Arts & Culture » Theater

Sun shines with spectacular acting

by Jim Gladstone

Award-winning writer-performer Nilaja Sun in the West Coast premiere of "Pike St." at Berkeley Rep. Photo: Teresa Castracane
Award-winning writer-performer Nilaja Sun in the West Coast premiere of "Pike St." at Berkeley Rep. Photo: Teresa Castracane  

Like the Cirque that shares her surname, Nilaja Sun dazzles audiences with jawdropping skills while demonstrating considerably less knack for conveying a storyline. Sun plays four men and five women in her fast-paced, always entertaining solo show "Pike St.," now at the Berkeley Rep. Her characters converge in and around the Lower East Side tenement apartment called home by three generations of the Vega family.

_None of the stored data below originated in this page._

First-principles data

Compound  Symmetry  Functional  Remark  Calculated band gap [eV]  measured
Fe3(PO4)(OH)6·3H2O  C2/m, monoclinic  r2SCAN+U+rVV10  -  1.99  -
Bi2FeTe5  C2/m, monoclinic  r2SCAN+rVV10  without spin-orbit coupling  0.06  -
trigonal Cs3Sb2Br9  P-3m1  HSE06  -  2.56  optical gap 2.3 eV (trigonal)
BeGeN2  Pna21  HSE06  -  5.03  BeGeN2 (Pmc21): band gap 4.9 eV (powder, diffuse reflectance)
LiLu(NO3)3Cl  P1  HSE06  -  5.60  -
Co4Pt  I4/m, tetragonal  r2SCAN  -  0.00  -
Sr2CrMn2As2O2  I4/mmm  HSE06  -  1.44  -
MgMo2O7  Pa-3, cubic  HSE06  -  5.13  -
K7P3  P63/mmc, hexagonal  evGW0  -  0.99  -
SrNbWO6  P21/c, monoclinic  r2SCAN  -  0.00  -
Y3Ni6N  Immm, orthorhombic  r2SCAN  -  0.00  -
Co4PdS5  I-4, tetragonal  PBEsol  -  0.00  -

First-principles data

## lutetium niobate (P4̄m2, No. 115), at 8 GPa
PW91 results
direction-averaged hole mass mh (harmonic mean): 1.372 m0

## Mg₂CdSnO₄ (P4mm, No. 99)
rev-vdW-DF2 results
remark: doubtful
direction-averaged hole mass mh (harmonic mean): 1.283 m0

## RuNi₃Ge₂Si₂ (Pm, No. 6)
TPSS results
density of electronic states g(E) within roughly 0.2 eV on either side of the Fermi level: 0.245 states/eV per atom

## TaMo₄ (Fmmm, No. 69)
GGA-PBE results
lattice parameter along the a axis: 3.188 Å
lattice constant b: 4.540 Å
unit-cell edge length c: 22.38 Å
mass per unit volume: 11.58 g/cc
mean nearest-neighbour distance: 2.726 Å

DFT results

formula  symmetry  case  theory  remark  electron affinity χ [eV]
Sn2SSe3  Pm  sheet, 1 layer  PBE0@PBE  doubtful  4.85
(001)-oriented cubic Na3SbS4 surface  -  14.2 Å film  HSE06@PBE  -  3.79
ordered W0.5Mo0.5Se2  Pmmn  freestanding sheet, 1 layer  HSE06@PBE  -  3.28
(010)-oriented ordered Hf0.5Zr0.5O2 surface  Pc  15.1 Å film  DFT-PBE  -  3.52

At the center of this clan is Evelyn, the effortfully upbeat single mother of a seriously disabled teenage daughter, Candi. Evelyn's libidinous widowed father, referred to only as Papi, lives here, too. And her brother, Manny, an enlisted soldier, returns home from Afghanistan on the day the play is set. The spiritual essence of the family's late matriarch is also conjured in opening and closing moments.

Sun swiftly etches her characters, using powerful physical and verbal shorthand to make each of them indelibly distinct. Plainspoken Evelyn holds her head high. Candi has twisted limbs and a slack jaw. Papi is stoop-shouldered and broad-stanced, with a protruding lower lip and a thick Puerto Rican accent, frequently used to deliver racy wisecracks. Manny speaks minimally, holding himself at constant attention to tamp down the rage and disorientation of PTSD.

Beyond the family, Sun gives us Manny's squinty, skulking hoodrat pal Ty; Papi's money-hungry ladyfriend Migdalia; a Yemeni bodega owner; and gabby downstairs neighbor Mrs. Applebaum, whose osteoporotic gait and Yiddish inflection, while undeniably funny, are also unquestionably stereotypical. Like Papi's horny old goat shtick, Mrs. Applebaum's dialogue finds Sun leaning hard on ethnic caricature.

That's an almost inevitable pitfall of Sun's hyper-kinetic performance style. She's not doing a series of monologues here — two, three, even four characters at a time engage in often rapid-fire dialogue. And even her minor roles must be instantly recognizable. Imagine each character as a television station with Sun pressing her thumb down on the channel-changer: the transitions come impressively fast, but along with PBS, HBO, Telemundo and BET, the Cartoon Network gets its moments. Oy!

Sun's transitions and the show's occasional changes in locale are elegantly supported by director Ron Russell's space-carving sound design and Tyler Micoleau's lighting, which subtly cues each character shift. But as dazzling as Sun's transformations are — and they're dazzling enough to make "Pike St." well worth seeing — the show's writing and conceptual constructs detract from its strengths. In choosing to juggle so many characters throughout an 80-minute show, Sun gives herself little choice but to portray some more sketchily than others. Depth sometimes takes a backseat to flash, with some genuinely touching moments that deserve room to breathe abruptly shifting to more jokey material.

One wonders how much more emotionally resonant "Pike St." might be if Sun reduced her character palette to the members of the Vega family, allowing their impact on one another's lives to become clearer and more nuanced. We get plenty of recognizable tics, but not enough sense of what makes each character tick.

The link between overpopulation and underwriting is most sharply underscored in Sun's efforts to provide audiences with not only a portrait gallery, but also a multi-tentacled plot. The action of "Pike St." takes place on a day when not only is Manny returning from Afghanistan, but New York is bracing for the onslaught of a major hurricane. The storm poses particular danger to Candi, who is dependent on electric power to run her respirator and dialysis machine. Oh, and Manny needs to be told that the business he planned to run, his late mother's botanica, has been shuttered and sold during his final tour of duty.

That's enough literal sturm, family drang and dashed American dream for a lengthy two-act evening, but after being touched upon in the opening scenes of "Pike St.," they're essentially set aside for the mesmerizing spectacle of Sun's characterization skills. When these big themes swoop back in minutes before show's end, they serve more as distraction than denouement. It's like an August Wilson drama butting into "Tracey Ullman's Show."